Eleanor's uncle was Viscount Gormanston, who owned Gormanston House, now a school. Her father, Anthony, often said the family lost that house on "fast women and slow horses".

But her grandfather Laurence also became famous in his own right. Laurence left Galway at a young age to go to school in England and by the time of his death in April 1999, aged 91, he had become a world-famous archaeologist, a former director of the British Royal Geographical Society and, like his cousin John, a knight of the realm.

He was noted for excavating royal tombs in the Sudanese desert dating from the fourth and fifth centuries AD, promoting the exploration of Antarctica, and helping to plan and finance the first successful ascent of Mount Everest.

That latter deed was the most widely known of his enterprises, the Everest expedition of 1953 ending in triumph when Edmund Hillary and his Sherpa, Tenzing Norgay, became the first men to stand at the summit.
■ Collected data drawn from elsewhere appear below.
Approximate values from a learned model for possibly hypothetical materials (not simulated directly)

| crystal | space group | theory | refractive index |
|---|---|---|---|
| RuSTe | Pbca, orthorhombic | ML-r2SCAN | 4.13 |
| K8SrCa3Cd4Sb8 | Cmc21 | ML-r2SCAN and r2SCAN+rVV10 | 2.82 |
| I6K3MnNa | P2/c, monoclinic | ML-r2SCAN+U+rVV10 and HSE06 | 1.80 |
| AlFeO7Zn4 | P2/m, monoclinic | ML-HSE06 | 1.98 |
| AsO16P3Pa4 | P-3, trigonal | ML-r2SCAN | 2.16 |
| CrO11P4 | P-1, triclinic | ML-HSE06 | 1.557 |
| B6HoO18Ra6Sc | R-3, rhombohedral | ML-HSE06 | 1.78 |
| AsCuInSe | I212121, orthorhombic | ML-r2SCAN | 3.73 |
| Be2KO22S6Sc | Imm2, orthorhombic | ML-HSE06 | 1.524 |
| SrZnFe(LaO4)2(O2) | P-1 | ML-HSE06 | 2.09 |
| O4SrU | P21/c, monoclinic | ML-r2SCAN | 2.03 |
| Ag2P2RaSr | P-3m1, trigonal | ML-HSE06 | 3.16 |
| AgGaSTe | I212121, orthorhombic | ML-HSE06 | 2.69 |
| Al4N2S3 | Pnnm, orthorhombic | ML-r2SCAN | 2.09 |
| HfO4W | P2/c, monoclinic | ML-HSE06, on the structure from r2SCAN, of the electrons alone, at long wavelengths | 2.31 |
| CuPrSSrTe2 | Cmcm, orthorhombic | ML-HSE06 | 2.75 |
| BaGa16O24 | P-1, triclinic | ML-HSE06 | 1.91 |
| ErH3Se3 | P63/m, hexagonal | ML-HSE06 | 2.24 |
| Rb4UO5 | I4/m | ML-HSE06 | 1.74 |
| BaMn(SO3)F2 | P63/m | ML-r2SCAN+U and HSE06 | 1.636 |
| Ba2Nb2O7 | C2/m, monoclinic | ML-HSE06 | 1.73 |
| BaO4Y2 | Pnma, orthorhombic | ML-HSE06, on the structure from r2SCAN+U, of the electrons alone, at long wavelengths | 1.95 |
| Ba2FO4RbTi | I4/mcm, tetragonal | ML-r2SCAN, of the electrons alone, at long wavelengths | 1.82 |
| Mg15Nb7O41Te3 | Cm, monoclinic | ML-r2SCAN, of the electrons alone, at long wavelengths | 2.11 |
| Mg7Si2Sb2 | Cmm2 | ML-r2SCAN | 3.68 |
| CuF2Mg2O2 | I4/mmm, tetragonal | ML-PBEsol+U | 1.96 |
| EuF6LiNa2 | P21/c, monoclinic | ML-r2SCAN | 1.486 |
| AlS7Y3Zn | P63mc, hexagonal | ML-r2SCAN | 2.44 |
| O4SbY | C2/c, monoclinic | ML-r2SCAN | 2.01 |
| Gd8O13Pb | R-3m, rhombohedral | ML-HSE06, of the electrons alone, at long wavelengths | 2.04 |
| C8H7N5O2 | P-1, triclinic | ML-r2SCAN, of the electrons alone, at long wavelengths | 1.74 |
| Ca4Hf5Mg6O20 | P-3m1, trigonal | ML-HSE06 | 1.83 |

Born in 1907, Laurence was educated at Wimbledon School and Merton College, Oxford. During the second World War, he served at the British ministry of defence and in 1943 was promoted to lieutenant colonel.

For the three decades after the war, he was director and secretary of the Royal Geographical Society, a privately supported institution that many Britons look upon as a remnant of lost empire. In that role, he was involved in the planning and financing of three great expeditions.

Known as a gentle but painstaking professor when he taught at Edinburgh, London and Cairo universities, Laurence cut a formidable figure standing all of 6ft 6ins.

His contribution to polar exploration is acknowledged in such placenames as the Kirwan Escarpment, Queen Maud Land in Antarctica, and the Kirwan Inlet on Alexander Island off the Antarctic Peninsula.

Casey Dellacqua, who has reached the second round at Wimbledon after a fine win over the Swiss 12th seed Patty Schnyder, was born in Perth, Australia, to a father with an Italian name, Dellacqua, and a mother with an Irish name, Ward Kirwan.

It transpires that a certain mining town in Western Australia called Kalgoorlie is where Casey's grandparents were born and some of her cousins still live. The connection was made by Eleanor's mother, Jennifer, during the Australian Open this year.

"I guess loads ofAussies have Irish connections," says Casey. "It's fun. I always knew about my Italian roots but now I want to find out more about the Irish side."

While the details are being ironed out, the connection is a strong one. Cregg Castle and Kalgoorlie are joined at the hip and Casey Dellacqua is more Irish than Tony Cascarino.